═════ EXTRACT TO READ

BOSTON — Exhale, Red Sox fans. You and your favorite baseball team get your couple of days to rest and recover.

The Red Sox kicked the Angels back to Anaheim Monday night. So it took one more game than usual. So what.

Jon Lester picked up Josh Beckett's burden, Dustin Pedroia got his stroke back, and Mark Kotsay played first base like, well, Kevin Youkilis.

Jed Lowrie drove in Jason Bay with the winning run in the bottom of the ninth, and, yes, it is a brave new world without Manny Ramirez's bat for a safety net.

The Red Sox beat the Angels, 3-2. Boston has a date with the Tampa Bay Rays in the American League Championship Series. Baseball's new establishment takes on the newer Young and the Restless.

That's anticipation for another day. Monday night, the celebration on the field, in the stands and in the clubhouse went on and on. What happened in the decades before 2004 hasn't really been forgotten. Winning should never get old.

No one but the Angels wanted to go back to L.A. for Game 5, though the Red Sox had a reasonable fallback plan if they hadn't closed out the series Monday. Hand the baseball to Daisuke Matsuzaka, pat him on his back and point him to the mound. Seal the deal, champ. It's your day in the sun.

══════════

▸ **REQUIREMENT A**: Answer this from the baseball article: who scored the winning run in the bottom of the ninth?
▸ **REQUIREMENT B**: Decide whether each of these statements agrees with the baseball article, replying yes or no and quoting the deciding words for each: (i) The Red Sox won the game by a single run. (ii) Boston's next opponent is the Tampa Bay Rays. (iii) The Red Sox had no reasonable plan in case the series was not closed out on Monday.

═════ THE DATA

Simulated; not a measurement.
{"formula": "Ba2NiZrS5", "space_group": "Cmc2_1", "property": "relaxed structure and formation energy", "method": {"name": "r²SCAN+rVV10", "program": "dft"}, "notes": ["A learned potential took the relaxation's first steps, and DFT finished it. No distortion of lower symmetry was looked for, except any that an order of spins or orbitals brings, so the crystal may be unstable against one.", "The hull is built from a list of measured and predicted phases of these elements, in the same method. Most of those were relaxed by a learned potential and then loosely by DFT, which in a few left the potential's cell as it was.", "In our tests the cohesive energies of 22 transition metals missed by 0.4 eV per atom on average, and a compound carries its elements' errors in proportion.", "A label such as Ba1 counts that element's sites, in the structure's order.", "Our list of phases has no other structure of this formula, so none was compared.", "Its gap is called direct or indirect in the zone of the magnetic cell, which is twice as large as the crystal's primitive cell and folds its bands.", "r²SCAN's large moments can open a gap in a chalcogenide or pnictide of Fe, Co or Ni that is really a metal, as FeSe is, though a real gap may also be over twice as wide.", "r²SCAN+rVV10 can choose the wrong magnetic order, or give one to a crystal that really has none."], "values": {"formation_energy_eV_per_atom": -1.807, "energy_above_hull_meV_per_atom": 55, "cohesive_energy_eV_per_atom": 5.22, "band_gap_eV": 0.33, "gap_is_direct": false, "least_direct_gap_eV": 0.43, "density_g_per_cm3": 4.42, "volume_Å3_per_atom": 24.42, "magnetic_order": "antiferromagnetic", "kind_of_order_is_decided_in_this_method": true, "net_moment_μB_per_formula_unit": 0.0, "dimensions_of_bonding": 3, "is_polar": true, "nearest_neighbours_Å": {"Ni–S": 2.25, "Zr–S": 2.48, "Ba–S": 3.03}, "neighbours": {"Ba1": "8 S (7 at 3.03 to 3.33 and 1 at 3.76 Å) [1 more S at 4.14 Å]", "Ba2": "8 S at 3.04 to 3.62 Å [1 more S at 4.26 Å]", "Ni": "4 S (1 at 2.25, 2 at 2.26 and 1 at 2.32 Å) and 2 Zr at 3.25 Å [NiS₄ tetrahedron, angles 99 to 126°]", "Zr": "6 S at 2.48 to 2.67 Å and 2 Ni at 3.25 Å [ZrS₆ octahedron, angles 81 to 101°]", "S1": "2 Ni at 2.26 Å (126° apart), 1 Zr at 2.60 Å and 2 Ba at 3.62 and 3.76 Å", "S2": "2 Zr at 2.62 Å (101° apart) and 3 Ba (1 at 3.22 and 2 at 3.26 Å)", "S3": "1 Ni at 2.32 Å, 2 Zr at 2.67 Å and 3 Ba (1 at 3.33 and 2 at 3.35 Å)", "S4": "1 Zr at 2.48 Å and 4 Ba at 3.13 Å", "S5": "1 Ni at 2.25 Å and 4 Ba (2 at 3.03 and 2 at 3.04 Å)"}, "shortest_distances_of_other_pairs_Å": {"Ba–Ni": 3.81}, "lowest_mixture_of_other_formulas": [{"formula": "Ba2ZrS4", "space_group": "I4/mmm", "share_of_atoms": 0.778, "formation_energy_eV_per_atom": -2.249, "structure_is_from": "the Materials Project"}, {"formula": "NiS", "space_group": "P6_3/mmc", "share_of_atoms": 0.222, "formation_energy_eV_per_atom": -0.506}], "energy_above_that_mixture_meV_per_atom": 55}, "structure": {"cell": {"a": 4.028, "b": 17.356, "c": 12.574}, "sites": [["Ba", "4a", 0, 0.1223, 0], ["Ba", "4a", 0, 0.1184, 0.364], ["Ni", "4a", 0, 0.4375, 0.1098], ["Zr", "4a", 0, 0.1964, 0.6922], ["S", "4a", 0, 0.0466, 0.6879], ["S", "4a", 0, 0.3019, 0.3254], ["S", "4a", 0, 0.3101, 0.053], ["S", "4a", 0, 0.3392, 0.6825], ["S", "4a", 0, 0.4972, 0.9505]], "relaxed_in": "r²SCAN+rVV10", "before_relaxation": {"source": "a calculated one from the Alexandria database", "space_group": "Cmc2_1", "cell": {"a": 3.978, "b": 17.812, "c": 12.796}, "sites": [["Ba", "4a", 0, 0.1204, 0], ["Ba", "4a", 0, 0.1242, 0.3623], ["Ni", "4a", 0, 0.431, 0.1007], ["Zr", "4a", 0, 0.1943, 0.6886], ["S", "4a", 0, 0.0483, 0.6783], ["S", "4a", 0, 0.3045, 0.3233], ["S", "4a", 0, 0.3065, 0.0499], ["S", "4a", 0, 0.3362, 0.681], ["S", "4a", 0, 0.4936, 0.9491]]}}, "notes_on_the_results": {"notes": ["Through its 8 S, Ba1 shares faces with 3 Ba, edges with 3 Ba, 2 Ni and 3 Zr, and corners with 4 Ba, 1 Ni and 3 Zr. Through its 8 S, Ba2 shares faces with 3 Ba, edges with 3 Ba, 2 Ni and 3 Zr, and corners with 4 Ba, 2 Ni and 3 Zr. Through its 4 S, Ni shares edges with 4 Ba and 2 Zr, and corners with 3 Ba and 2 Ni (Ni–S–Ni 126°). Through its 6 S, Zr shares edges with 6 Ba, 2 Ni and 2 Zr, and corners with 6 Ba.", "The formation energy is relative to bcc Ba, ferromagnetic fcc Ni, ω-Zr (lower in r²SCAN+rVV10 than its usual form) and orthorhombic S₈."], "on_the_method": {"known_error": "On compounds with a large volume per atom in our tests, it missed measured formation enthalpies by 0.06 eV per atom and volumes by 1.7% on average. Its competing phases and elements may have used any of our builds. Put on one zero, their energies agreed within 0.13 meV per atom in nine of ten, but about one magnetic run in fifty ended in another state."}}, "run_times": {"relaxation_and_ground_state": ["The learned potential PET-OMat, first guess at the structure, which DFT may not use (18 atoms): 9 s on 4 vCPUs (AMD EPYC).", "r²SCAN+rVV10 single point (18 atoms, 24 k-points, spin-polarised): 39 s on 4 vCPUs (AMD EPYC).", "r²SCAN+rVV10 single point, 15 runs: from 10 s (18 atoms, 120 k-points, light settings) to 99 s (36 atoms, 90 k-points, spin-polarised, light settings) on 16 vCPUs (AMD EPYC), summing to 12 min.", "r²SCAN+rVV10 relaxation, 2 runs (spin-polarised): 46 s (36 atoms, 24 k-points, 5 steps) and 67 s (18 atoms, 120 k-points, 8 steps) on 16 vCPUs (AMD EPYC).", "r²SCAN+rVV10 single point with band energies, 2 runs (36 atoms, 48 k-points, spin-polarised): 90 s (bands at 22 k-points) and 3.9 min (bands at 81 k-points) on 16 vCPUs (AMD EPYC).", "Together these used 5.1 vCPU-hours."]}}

══════════

▸ **PROBLEM SOLUTION A**: Jason Bay

▸ **PROBLEM SOLUTION B**:
(i) Yes: "The Red Sox beat the Angels, 3-2."
(ii) Yes: "Boston has a date with the Tampa Bay Rays in the American League Championship Series."
(iii) No: "the Red Sox had a reasonable fallback plan if they hadn't closed out the series Monday"